Multi-view depth estimation (average over 5 datasets):

Method	Abs Rel↓	delta<1.25↑
COLMAP	9.3	67.8
DUSt3R	4.7	64.5
MASt3R	3.3	74.9
PE3R	2.5	79.1

Key Findings¶

Area-weighted spherical interpolation is the most critical component, simultaneously resolving both hierarchical and viewpoint ambiguity.
On the large-scale ScanNet++ dataset, PE3R's embedding quality substantially outperforms all baselines, indicating that the disambiguation strategy is particularly advantageous in complex scenes.
The semantic refinement module indirectly improves 3D geometric quality through image-space smoothing, yielding notable gains on depth estimation as well.

Highlights & Insights¶

Tuning-free + 9× speedup: The entire pipeline runs in 5 minutes by relying exclusively on pretrained models. This compositional innovation (SAM + CLIP + DUSt3R) demonstrates that effective orchestration of existing components can be more practically impactful than designing novel individual modules.
Mathematical elegance of spherical interpolation: Area-weighted spherical interpolation simultaneously satisfies norm preservation and semantic guidance, constituting a genuinely elegant design whose underlying idea is transferable to any setting requiring feature fusion on the hypersphere.
Image-space refinement instead of 3D regularization: Correcting 3D outputs by modifying input images cleverly exploits the input-output characteristics of feed-forward predictors, avoiding costly 3D post-processing.
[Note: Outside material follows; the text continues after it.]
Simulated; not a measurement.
{"material": "Im-3m Mo(111) on C2/c CaGa₄O₇(20-1)", "family": "metals on semiconductors and insulators", "design": {"substrate": "CaGa4O7", "film": "Mo", "fit": 1}, "method": "One abrupt interface between two stoichiometric slabs in vacuum, at 0 K, with the film strained to the substrate. Each crystal was relaxed beforehand in r²SCAN+rVV10 in VASP. The learned potential PET-MAD ranked its faces and endings, and with D3 chose the arrangement, and but for a ferromagnet set the film's thinning and inner displacements and each slab's far face, which DFT holds as they are. r²SCAN+rVV10 in our DFT code (PAW, 480 eV, dipole correction) relaxed up to 6 Å on each side of the interface, and the same atoms of each slab alone, for up to three pairs of endings. The values are those of the pair with the highest work of separation less what its two cuts cost in the potential. Band edges are those of the unstrained bulk crystals in HSE06, plus any spin–orbit shift from r²SCAN in VASP, lined up by the atoms' potentials in each slab's middle, and followed to the interface along any field there.", "check_against_measurements": {"summary": "The barriers were compared with published measurements on 249 pairs, whatever face was measured and with a pair's two barriers related by its measured gap, and were 0.45 eV off for electrons and 0.53 for holes (root mean square), with the largest misses on wide gaps. Their differences between two substrates under one metal beat predicting none, though for electrons only narrowly without the gaps of over 5 eV, but those between two metals on one substrate didn't: they were 0.44 eV off against 0.38, though 70% of those measured at 0.2 eV or more had the right sign. The works were compared with those of 62 pairs, mostly from liquid drops on ceramics or glass and then raised by 28% (the median by which the solid metals' calculated surface energies exceed their liquids' measured surface tensions), and were 0.76 J/m² too high on average, most of all on nitrides, SiC and diamond, and their differences were worse than predicting none (1.04 against 0.54 J/m²). The dipole is unchecked. Where two metals' barriers were calculated to differ by 0.65 eV or more, the measured difference was typically a third of that, so a ranking of metals is the calculation's, and may not hold in real contacts. The 25 electron barriers that were calculated at 0.6 eV or less, with 1.5 eV or more for holes, were 0.5 eV too low on average. About a fifth of the library was added after this comparison: most of its magnets, ordered alloys and semimetals, every crystal of over 24 atoms, and those with Pr, Nd or a noble gas. Eleven electron barriers with those metals, seven of them Cr's, were then 0.77 eV off, or 0.43 without Cr on BN, which was 2.2 eV too low. Three more were stopped unfinished.", "properties": {"electron barrier": {"bar": "missed, with an error in a change of substrate of 0.63 eV, against a bar of 0.40 and 1.31 for predicting no change", "least_change_taken_as_resolved": "0.65 eV"}, "hole barrier": {"bar": "missed, with an error in a change of substrate of 0.80 eV, against a bar of 0.40 and 1.71 for predicting no change", "least_change_taken_as_resolved": "0.8 eV"}}, "failed": {"a barrier's change between two metals on one substrate": "an error of 0.44 eV, against a bar of 0.40 and 0.38 for predicting no change", "work of separation": "an error in a change of 1.04 J/m², against a bar of 0.45 and 0.54 for predicting no change"}}, "warnings": ["Nothing tests whether the two crystals would react, or whether this interface could be grown. Other faces, endings or oxygen contents can give very different values."], "caution": "Some of these results are doubtful; see the notes after them.", "substrate": {"formula": "CaGa4O7", "space_group": "C2/c", "lattice_lengths_A": [13.099, 9.117, 5.619], "face": "(20-1)", "cells_in_the_ending": 1, "outer_planes_before_relaxing": "Ga₂, O₂ at 0.6 Å, CaO₂ at 1.1 Å, O₂ at 1.6 Å", "hse06_gap_eV": 4.48, "spin_orbit_coupling_included": true, "bare_ionisation_energy_eV": 7.5, "bare_electron_affinity_eV": 3.02}, "film": {"formula": "Mo", "space_group": "Im-3m", "lattice_lengths_A": [3.149, 3.149, 3.149], "face": "(111)", "cells_in_the_ending": 1, "outer_planes_before_relaxing": "Mo, Mo at 0.9 Å, Mo at 1.8 Å, Mo at 2.7 Å", "bare_work_function_eV": 3.99}, "fit": "4 cells of Mo(111) on 1 of CaGa₄O₇(20-1), with [10-1] along [112], in 68.0 Å² and 148 atoms; the film is strained by +2.4% and −3.4% in the plane and +0.5% along its normal", "values": {"electron_barrier_eV": 0.71, "hole_barrier_eV": 3.78, "work_of_separation_J_per_m2": 2.31, "shortest_distance_across_A": 1.91, "interface_dipole_eV": 0.27}, "standard_errors": {}, "definitions": {"electron_barrier_eV": "The substrate's conduction edge less the Fermi level.", "hole_barrier_eV": "The Fermi level less the substrate's valence edge.", "work_of_separation_J_per_m2": "The energy to part the interface into two relaxed slabs, with the film still strained.", "shortest_distance_across_A": "The shortest distance between an atom of the substrate and one of the film.", "interface_dipole_eV": "How far joining raises the film's levels against the substrate's, from where a common vacuum level puts them."}, "search": ["the learned potential PET-MAD, with D3's dispersion, relaxed 32 placings, and has a work of separation of 2.34 J/m² for this one", "CaGa₄O₇ ends, before relaxing and in one cell of its face, in Ga₂, O₂ at 0.6 Å, CaO₂ at 1.1 Å, O₂ at 1.6 Å"], "other_endings": [], "bonding": "shortest distance across 1.91 Å (Mo–O, the film's atom first); contacts within 1.17 times their covalent radii and 0.7 Å of both atoms' shortest: Mo–O 8.8 per nm² at 1.91–2.35 Å, Mo–Ga 14.7 per nm² at 2.48–3.15 Å, Mo–Ca 1.5 per nm² at 3.65 Å", "structure": {"cell_A": [[8.737, 0.0, 0.0], [3.98, 7.778, 0.0], [0.0, 0.0, 44.8]], "symbols": "Ga Ga O O O Ca O O O O Ga Ga Ga Ga O O O Ca O O O O Ga Ga Ga Ga O O O Ca O O O O Ga Ga Ga Ga O O O Ca O O O O Ga Ga Ga Ga O O O Ca O O O O Ga Ga Ga Ga O O O Ca O O O O Ga Ga Ga Ga O O O Ca O O O O Ga Ga Ga Ga O O O Ca O O O O Ga Ga Mo Mo Mo Mo Mo Mo Mo Mo Mo Mo Mo Mo Mo Mo Mo Mo Mo Mo Mo Mo Mo Mo Mo Mo Mo Mo Mo Mo Mo Mo Mo Mo Mo Mo Mo Mo Mo Mo Mo Mo Mo Mo Mo Mo Mo Mo Mo Mo Mo Mo Mo Mo", "substrate_atoms": 96, "positions_from_the_learned_potential_A": [[7.33, 5.47, 7.92], [5.01, 7.26, 7.82], [6.1, 6.18, 6.89], [1.76, 1.06, 8.22], [3.52, 6.62, 8.48], [4.21, 1.07, 8.74], [8.73, 6.38, 8.58], [7.61, 4.02, 8.95], [4.65, 3.27, 9.24], [6.4, 1.18, 9.31], [6.32, 2.95, 9.81], [9.12, 5.04, 9.87], [11.44, 7.6, 9.76], [1.41, 1.77, 9.91], [10.17, 3.58, 10.12], [3.01, 1.19, 10.61], [8.84, 0.71, 10.76], [3.53, 4.3, 10.83], [10.7, 6.25, 10.81], [8.19, 5.68, 11.37], [6.59, 3.27, 11.61], [5.1, 5.8, 11.78], [6.69, 4.99, 12.22], [9.57, 6.57, 12.26], [4.61, 7.48, 12.25], [3.53, 1.27, 12.33], [5.1, 0.45, 12.73], [3.7, 3.01, 12.88], [2.01, 0.55, 13.16], [6.73, 1.92, 13.43], [11.94, 7.7, 13.43], [10.11, 5.5, 13.69], [7.18, 5.1, 13.98], [8.79, 2.7, 14.17], [8.82, 4.47, 14.59], [11.51, 6.37, 14.62], [1.27, 1.45, 14.63], [3.96, 3.34, 14.66], [3.99, 5.12, 15.07], [5.6, 2.72, 15.27], [2.67, 2.31, 15.55], [6.05, 5.89, 15.81], [0.84, 0.11, 15.81], [10.77, 7.27, 16.08], [9.07, 4.85, 16.36], [7.67, 7.37, 16.56], [9.26, 6.58, 16.97], [8.2, 0.34, 17.0], [3.13, 1.24, 17.01], [6.05, 2.78, 17.04], [7.64, 2.0, 17.46], [6.24, 4.52, 17.65], [4.54, 2.1, 17.94], [9.27, 3.47, 18.2], [1.75, 1.47, 18.2], [3.91, 7.05, 18.46], [9.72, 6.64, 18.75], [2.58, 4.25, 18.94], [11.35, 6.02, 19.36], [1.32, 0.14, 19.39], [3.8, 3.0, 19.4], [6.49, 4.89, 19.43], [6.52, 6.66, 19.84], [8.13, 4.27, 20.04], [5.2, 3.86, 20.32], [8.58, 7.44, 20.59], [3.37, 1.66, 20.59], [9.26, 1.07, 20.79], [11.66, 6.37, 21.12], [6.21, 1.18, 21.31], [7.77, 0.35, 21.65], [1.93, 1.92, 21.66], [5.67, 2.84, 21.8], [8.53, 4.3, 21.84], [10.14, 3.52, 22.27], [8.99, 6.02, 22.4], [7.05, 3.62, 22.85], [2.98, 5.06, 23.01], [4.29, 3.12, 22.97], [2.38, 0.78, 23.08], [8.2, 0.24, 23.43], [5.06, 5.67, 23.75], [5.11, 7.47, 23.93], [3.68, 1.75, 24.0], [6.26, 4.46, 24.39], [9.02, 6.57, 24.12], [5.01, 0.58, 24.26], [10.54, 6.4, 25.28], [7.76, 5.49, 24.91], [6.96, 1.2, 25.1], [5.93, 3.38, 25.92], [3.07, 2.68, 25.44], [1.66, 0.04, 25.65], [8.82, 2.43, 25.6], [1.73, 1.8, 26.42], [8.13, 5.59, 26.74], [3.98, 2.87, 37.91], [6.23, 1.57, 37.19], [4.13, 0.29, 36.45], [3.99, 2.88, 35.45], [6.23, 1.58, 34.55], [4.12, 0.29, 33.66], [3.99, 2.88, 32.7], [6.23, 1.59, 31.77], [4.12, 0.32, 30.85], [4.01, 2.88, 29.9], [6.26, 1.56, 29.01], [4.19, 0.3, 28.15], [4.14, 2.84, 27.25], [5.97, 6.76, 37.91], [8.22, 5.46, 37.19], [6.12, 4.18, 36.45], [5.98, 6.77, 35.45], [8.22, 5.47, 34.55], [6.11, 4.18, 33.66], [5.98, 6.77, 32.7], [8.22, 5.48, 31.81], [6.09, 4.17, 30.88], [5.98, 6.77, 29.99], [8.23, 5.49, 29.24], [6.12, 4.23, 28.08], [5.9, 6.89, 27.42], [8.34, 2.87, 37.91], [1.86, 1.57, 37.19], [8.49, 0.29, 36.45], [8.36, 2.88, 35.45], [1.87, 1.58, 34.55], [8.49, 0.29, 33.66], [8.36, 2.88, 32.7], [1.88, 1.59, 31.77], [8.49, 0.28, 30.88], [8.33, 2.9, 30.02], [1.87, 1.59, 29.04], [8.42, 0.28, 28.27], [8.33, 2.93, 27.37], [10.33, 6.76, 37.91], [3.85, 5.46, 37.19], [10.48, 4.18, 36.45], [10.35, 6.77, 35.45], [3.86, 5.47, 34.55], [10.48, 4.18, 33.66], [10.35, 6.77, 32.7], [3.87, 5.46, 31.76], [10.5, 4.17, 30.86], [10.35, 6.75, 30.01], [3.89, 5.45, 29.0], [10.46, 4.19, 28.23], [10.48, 6.61, 27.22]], "relaxed_positions_A": [[7.33, 5.47, 7.92], [5.01, 7.26, 7.82], [6.1, 6.18, 6.89], [1.76, 1.06, 8.22], [3.52, 6.62, 8.48], [4.21, 1.07, 8.74], [8.73, 6.38, 8.58], [7.61, 4.02, 8.95], [4.65, 3.27, 9.24], [6.4, 1.18, 9.31], [6.32, 2.95, 9.81], [9.12, 5.04, 9.87], [11.44, 7.6, 9.76], [1.41, 1.77, 9.91], [10.17, 3.58, 10.12], [3.01, 1.19, 10.61], [8.84, 0.71, 10.76], [3.53, 4.3, 10.83], [10.7, 6.25, 10.81], [8.19, 5.68, 11.37], [6.59, 3.27, 11.61], [5.1, 5.8, 11.78], [6.69, 4.99, 12.22], [9.57, 6.57, 12.26], [4.61, 7.48, 12.25], [3.53, 1.27, 12.33], [5.1, 0.45, 12.73], [3.7, 3.01, 12.88], [2.01, 0.55, 13.16], [6.73, 1.92, 13.43], [11.94, 7.7, 13.43], [10.11, 5.5, 13.69], [7.18, 5.1, 13.98], [8.79, 2.7, 14.17], [8.82, 4.47, 14.59], [11.51, 6.37, 14.62], [1.27, 1.45, 14.63], [3.96, 3.34, 14.66], [3.99, 5.12, 15.07], [5.6, 2.72, 15.27], [2.67, 2.31, 15.55], [6.05, 5.89, 15.81], [0.84, 0.11, 15.81], [10.77, 7.27, 16.08], [9.07, 4.85, 16.36], [7.67, 7.37, 16.56], [9.26, 6.58, 16.97], [8.2, 0.34, 17.0], [3.13, 1.24, 17.01], [6.05, 2.78, 17.04], [7.64, 2.0, 17.46], [6.24, 4.52, 17.65], [4.54, 2.1, 17.94], [9.27, 3.47, 18.2], [1.75, 1.47, 18.2], [3.91, 7.05, 18.46], [9.72, 6.64, 18.75], [2.58, 4.25, 18.94], [11.35, 6.02, 19.36], [1.32, 0.14, 19.39], [3.8, 3.0, 19.4], [6.49, 4.89, 19.43], [6.52, 6.66, 19.84], [8.13, 4.27, 20.04], [5.2, 3.86, 20.32], [8.58, 7.44, 20.59], [3.37, 1.66, 20.59], [9.26, 1.09, 20.77], [11.63, 6.38, 21.12], [6.21, 1.2, 21.27], [7.77, 0.36, 21.64], [1.92, 1.93, 21.66], [5.65, 2.84, 21.8], [8.52, 4.3, 21.86], [10.13, 3.54, 22.25], [8.94, 6.03, 22.39], [7.03, 3.61, 22.84], [2.95, 5.09, 23.08], [4.25, 3.14, 22.93], [2.39, 0.79, 23.05], [8.22, 0.25, 23.41], [5.06, 5.67, 23.72], [5.13, 7.47, 23.9], [3.69, 1.77, 23.98], [6.25, 4.46, 24.38], [8.99, 6.6, 24.12], [5.04, 0.62, 24.15], [10.51, 6.43, 25.24], [7.72, 5.51, 24.91], [6.98, 1.17, 25.08], [5.85, 3.4, 25.89], [3.07, 2.67, 25.42], [1.74, 0.04, 25.6], [8.81, 2.43, 25.6], [1.74, 1.78, 26.4], [8.18, 5.55, 26.72], [3.94, 2.82, 37.9], [6.2, 1.53, 37.18], [4.09, 0.24, 36.45], [3.96, 2.83, 35.44], [6.2, 1.53, 34.55], [4.09, 0.24, 33.65], [3.96, 2.84, 32.69], [6.21, 1.55, 31.79], [4.11, 0.29, 30.86], [4.02, 2.86, 29.92], [6.27, 1.54, 29.03], [4.18, 0.28, 28.15], [4.14, 2.86, 27.24], [5.93, 6.71, 37.9], [8.19, 5.42, 37.18], [6.08, 4.13, 36.45], [5.95, 6.72, 35.44], [8.19, 5.42, 34.55], [6.08, 4.13, 33.65], [5.95, 6.72, 32.69], [8.21, 5.45, 31.81], [6.09, 4.13, 30.9], [5.98, 6.73, 29.99], [8.25, 5.47, 29.2], [6.12, 4.18, 28.09], [5.91, 6.87, 27.36], [8.31, 2.82, 37.9], [1.83, 1.53, 37.18], [8.46, 0.24, 36.45], [8.33, 2.83, 35.44], [1.83, 1.53, 34.55], [8.46, 0.24, 33.65], [8.33, 2.84, 32.69], [1.87, 1.56, 31.78], [8.49, 0.25, 30.9], [8.33, 2.88, 30.03], [1.9, 1.59, 29.04], [8.46, 0.24, 28.29], [8.35, 2.88, 27.39], [10.3, 6.71, 37.9], [3.82, 5.42, 37.18], [10.45, 4.13, 36.45], [10.32, 6.72, 35.44], [3.82, 5.42, 34.55], [10.45, 4.13, 33.65], [10.32, 6.72, 32.69], [3.85, 5.43, 31.78], [10.5, 4.14, 30.87], [10.35, 6.73, 30.02], [3.92, 5.42, 29.02], [10.5, 4.18, 28.21], [10.52, 6.62, 27.24]], "largest_force_eV_per_A": 0.052}, "notes_on_the_results": {"known_limit": "An outer plane is only partly filled on CaGa₄O₇(20-1) (which keeps Ga₂ of a plane of Ga₄). Such a face's bare levels may be far from a real surface's, and so may the line-up where the crystals hardly bond. The crystals have begun to react or mix, which the values include, where atoms have lost at least half of their shortest bonds to their own crystal and are bonded to the other: 1 O of CaGa₄O₇ (from Ga to Mo) and 1 Ga of CaGa₄O₇ (from O to Mo). Against measurements of liquid metals on crystals with a gap, this method's works of separation did worse than predicting no change. They are those of ideal, clean faces, and can be many times the measured ones, above all on diamond, SiC and nitrides.", "warnings": ["The interface has rearranged, moving an atom of Ga in CaGa₄O₇ by 1.2 Å. The work includes that, and another search could end elsewhere."]}, "run_times": ["structure search with the learned potential PET-MAD and D3 (148 atoms): 362 s on 16 vCPUs (AMD EPYC).", "r²SCAN+rVV10 potentials and edges of a bulk crystal in our DFT code (24 atoms): 10 s on 16 vCPUs (AMD EPYC).", "HSE06 band edges of a bulk crystal in our DFT code (24 atoms): 11 s on 60 vCPUs (AMD EPYC).", "r²SCAN+rVV10 relaxation of a slab in our DFT code, 3 runs (52 to 148 atoms): 40 to 422 s each on 16 vCPUs (AMD EPYC, Intel Xeon).", "r²SCAN+rVV10 single point of a slab in our DFT code, 3 runs (52 to 148 atoms): 18 to 305 s each on 16 vCPUs (AMD EPYC, Intel Xeon)."]}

Limitations & Future Work¶

The SAM2 tracker may fail under fast motion or large-baseline scenarios, limiting the robustness of cross-view aggregation.
The current representation is restricted to point clouds; surface mesh or implicit surface support is absent, making the method unsuitable for applications requiring mesh outputs.
The blending factor \(\alpha\) in semantic refinement is set manually; an adaptive strategy could be explored.
The mIoU on ScanNet++ remains at only 22.48%, indicating substantial room for improvement on large-scale, complex indoor scenes.

vs. LangSplat: LangSplat aligns CLIP embeddings with 3DGS but requires per-scene training (99 min); PE3R achieves zero-shot generalization via feed-forward inference and is 9× faster.
vs. GOI: GOI enforces multi-view consistency through text-image alignment but still requires 37 minutes of training; PE3R surpasses it in both accuracy and speed.
vs. LSM (Large Spatial Model): LSM also adopts a feed-forward approach for open-vocabulary 3D segmentation, but PE3R's disambiguation strategy yields superior performance across all benchmarks.

Rating¶

Novelty: ⭐⭐⭐⭐ — The core contribution lies in the disambiguation strategy and pipeline design; individual modules are not novel, but their combination achieves outstanding results.
Experimental Thoroughness: ⭐⭐⭐⭐⭐ — Covers 7 datasets and 2 tasks with comprehensive baselines.
Writing Quality: ⭐⭐⭐⭐ — Well-structured with rigorous mathematical derivations and informative figures.
Value: ⭐⭐⭐⭐⭐ — Tuning-free, near-real-time 3D semantic reconstruction has substantial practical value; code is publicly available.